Re: [PATCH 19/22] KVM: x86/mmu: Add infrastructure to allow walking rmaps outside of mmu_lock

Sean Christopherson <seanjc@xxxxxxxxxx> · Wed, 11 Sep 2024 08:33:53 -0700

On Tue, Sep 10, 2024, James Houghton wrote:
> On Mon, Sep 9, 2024 at 6:42 PM Sean Christopherson <seanjc@xxxxxxxxxx> wrote:
> >
> > On Mon, Sep 09, 2024, James Houghton wrote:
> > > I take back what I said about this working on x86. I think it's
> > > possible for there to be a race.
> > >
> > > Say...
> > >
> > > 1. T1 modifies pte_list_desc then unlocks kvm_rmap_unlock().
> > > 2. T2 then locks kvm_rmap_lock_readonly().
> > >
> > > The modifications that T1 has made are not guaranteed to be visible to
> > > T2 unless T1 has an smp_wmb() (or equivalent) after the modfication
> > > and T2 has an smp_rmb() before reading the data.
> > >
> > > Now the way you had it, T2, because it uses try_cmpxchg() with full
> > > ordering, will effectively do a smp_rmb().
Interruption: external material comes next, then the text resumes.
Simulation summary

Calculations on the neutral W vacancy in tetragonal NbW2 [I4/mmm, #139] (supercell of 27 atoms, under tungsten-rich conditions) with vdW-DF2 (remark: doubtful: it includes the strain energy of another functional's geometry) yield an E_form of 2.94 eV. With rSCAN, we obtain for the neutral Sn vacancy (6-fold site) in spinel tin(IV) nitride [Fd-3m, #227] (supercell of 28 atoms, under tin-rich conditions) (remark: doubtful: it includes the strain energy of another functional's geometry) an E_form of 7.84 eV. With PET-OMat-S (machine-learned potential), we obtain for neutral Ge on the Si site (site 1 of 7) in monoclinic GeSi7 [C2/m, #12] (supercell of 32 atoms, under germanium-rich conditions) an E_form of 0.06 eV. Calculations on a neutral C interstitial defect in orthorhombic Fe2CoNiB2 [Fmm2, #42] (36-atom cell, μi = μi(pure element)) with MACE-MPA-0 (machine-learned potential) yield an E_form of 2.58 eV. With DFT-r2SCAN, we obtain for the neutral Se vacancy in hexagonal TiMoS2Se2 [P-6m2, #187] (24-atom cell, μi = μi(pure element)) (remark: doubtful: it includes the strain energy of another functional's geometry) an E_form of 3.00 eV. Calculations on a neutral Al interstitial in Ti4InAlN2 [P-6m2] (32-atom cell, from the pure elements) with DFT-PBE yield an E_form of 2.52 eV. With DFT (LDA), we obtain for the neutral Pd vacancy (4-fold site) in trigonal Pd2Si (palladium silicide) [P31m, #157] (supercell of 27 atoms, under palladium-rich conditions) an E_form of 1.70 eV. With DFT-r2SCAN, we obtain for the neutral Cd self-interstitial in cubic PdCd3 [Pm-3m, #221] (supercell of 32 atoms, under palladium-rich conditions) an E_form of 2.83 eV. With SevenNet-0 (machine-learned potential), we obtain for the neutral Al self-interstitial in hexagonal Ti2AlN [P63/mmc, #194] (32-atom cell, μi = μi(pure element)) an E_form of 2.15 eV. Calculations on the neutral Rh vacancy (next to 10 Pt and 2 Rh) in tetragonal Pt5Rh3 [I4/mmm, #139] (supercell of 32 atoms, under platinum-rich conditions) with DFT-r2SCAN yield an E_form of 0.78 eV. With DFT (LDA), we obtain for the neutral Ge self-interstitial in triclinic SiGe [P1, #1] (supercell of 36 atoms, under germanium-rich conditions) (remark: doubtful: it includes the strain energy of another functional's geometry) an E_form of 2.64 eV. With r²SCAN+SOC, we obtain for the neutral Cu vacancy (next to 8 Al) in orthorhombic IrCu5Al6 [Pmmm, #47] (24-atom cell, μi = μi(pure element)) (remark: doubtful: it includes the strain energy of another functional's geometry) an E_form of 0.10 eV. Calculations on the neutral Co vacancy in rhombohedral CoAl (cobalt aluminide) [R-3m, #166] (supercell of 32 atoms, under cobalt-rich conditions) with PET-OMat-S (machine-learned potential) yield an E_form of 1.36 eV. Calculations on the neutral Al vacancy (site 3 of 4) in trigonal Al4Se3S [P3m1, #156] (32-atom cell, μi = μi(pure element)) with r²SCAN+rVV10 (remark: doubtful: it includes the strain energy of another functional's geometry) yield an E_form of 2.87 eV. With rSCAN, we obtain for a neutral Ba interstitial in BaI2 [P31m] (27-atom cell, Ba-rich) (remark: doubtful: it includes the strain energy of another functional's geometry) an E_form of 0.74 eV. With DFT-PBE, we obtain for neutral Na on the Cr site in tetragonal NaCrN2 [I-42d, #122] (32-atom cell, μi = μi(pure element)) (remark: doubtful) an E_form of 1.83 eV. With DFT-PBE, we obtain for a neutral single vacancy (site 1 of 3) in open-framework silicon (Si24) [Cmcm, #63] (36-atom cell, μi = μi(pure element)) an E_form of 3.51 eV. With rev-vdW-DF2, we obtain for neutral Te on the Sn site in trigonal SnWS2TeSe [P3m1, #156] (24-atom cell, μi = μi(pure element)) (remark: doubtful: it includes the strain energy of another functional's geometry) an E_form of 0.61 eV. With PET-OMat-S (machine-learned potential), we obtain for the neutral C vacancy in rhombohedral Hf2Ti2CN3 [R-3m, #166] (32-atom cell, μi = μi(pure element)) an E_form of 1.94 eV. Calculations on the neutral As vacancy (site 2 of 2) in orthorhombic Al5P2As3 [Imm2, #44] (30-atom cell, μi = μi(pure element)) with MACE-MPA-0 (machine-learned potential) yield an E_form of 3.42 eV. With DFT-r2SCAN, we obtain for the neutral Si vacancy in beta-silicon nitride (supercell of 28 atoms, under nitrogen-rich conditions) (remark: doubtful) an E_form of 8.91 eV. Calculations on the neutral Sn vacancy (site 3 of 3) in orthorhombic Sn3GeO8 [Pmmm, #47] (24-atom cell, μi = μi(pure element)) with DFT-PBE (remark: doubtful: it includes the strain energy of another functional's geometry) yield an E_form of 11.74 eV. Calculations on neutral Zr on the W site in C15 ZrW2 (supercell of 24 atoms, under tungsten-rich conditions) with DFT-r2SCAN yield an E_form of 1.59 eV. With DFT-PBE, we obtain for neutral Os on the Sb site in skutterudite EuOs4Sb12 (34-atom cell, μi = μi(pure element)) an E_form of 1.85 eV.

But T1 only does an
> > > smp_wmb() *after dropping the mmu_lock*, so there is a race. While T1
> > > still holds the mmu_lock but after releasing the kvm_rmap_lock(), T2
> > > may enter its critical section and then *later* observe the changes
> > > that T1 made.
> > >
> > > Now this is impossible on x86 (IIUC) if, in the compiled list of
> > > instructions, T1's writes occur in the same order that we have written
> > > them in C. I'm not sure if WRITE_ONCE guarantees that this reordering
> > > at compile time is forbidden.
> > >
> > > So what I'm saying is:
> > >
> > > 1. kvm_rmap_unlock() must have an smp_wmb().
> >
> > No, because beating a dead horse, this is not generic code, this is x86.
> 
> What prevents the compiler from reordering (non-atomic, non-volatile)
> stores that happen before WRITE_ONCE() in kvm_rmap_unlock() to after
> the WRITE_ONCE()?

Oof, right, nothing.  Which is why __smp_store_release() has an explicit
barrier() before its WRITE_ONCE().

> IMV, such a reordering is currently permitted[1] (i.e., a barrier() is
> missing), and should the compiler choose to do this, the lock will not
> function correctly.
> 
> > If kvm_rmap_head.val were an int, i.e. could be unionized with an atomic_t, then
> > I wouldn't be opposed to doing this in the locking code to document things:
> >
> >  s/READ_ONCE/atomic_read_acquire
> >  s/WRITE_ONCE/atomic_set_release
> >  s/try_cmpxchg/atomic_cmpxchg_acquire
> 
> I think we can use atomic_long_t.

Duh.  That's a /facepalm moment.

> It would be really great if we did a substitution like this. That
> would address my above concern about barrier() (atomic_set_release,
> for example, implies a barrier() that we otherwise need to include).

Ya, agreed, not just for warm fuzzies, but because it's necessary to prevent
the compiler from being clever.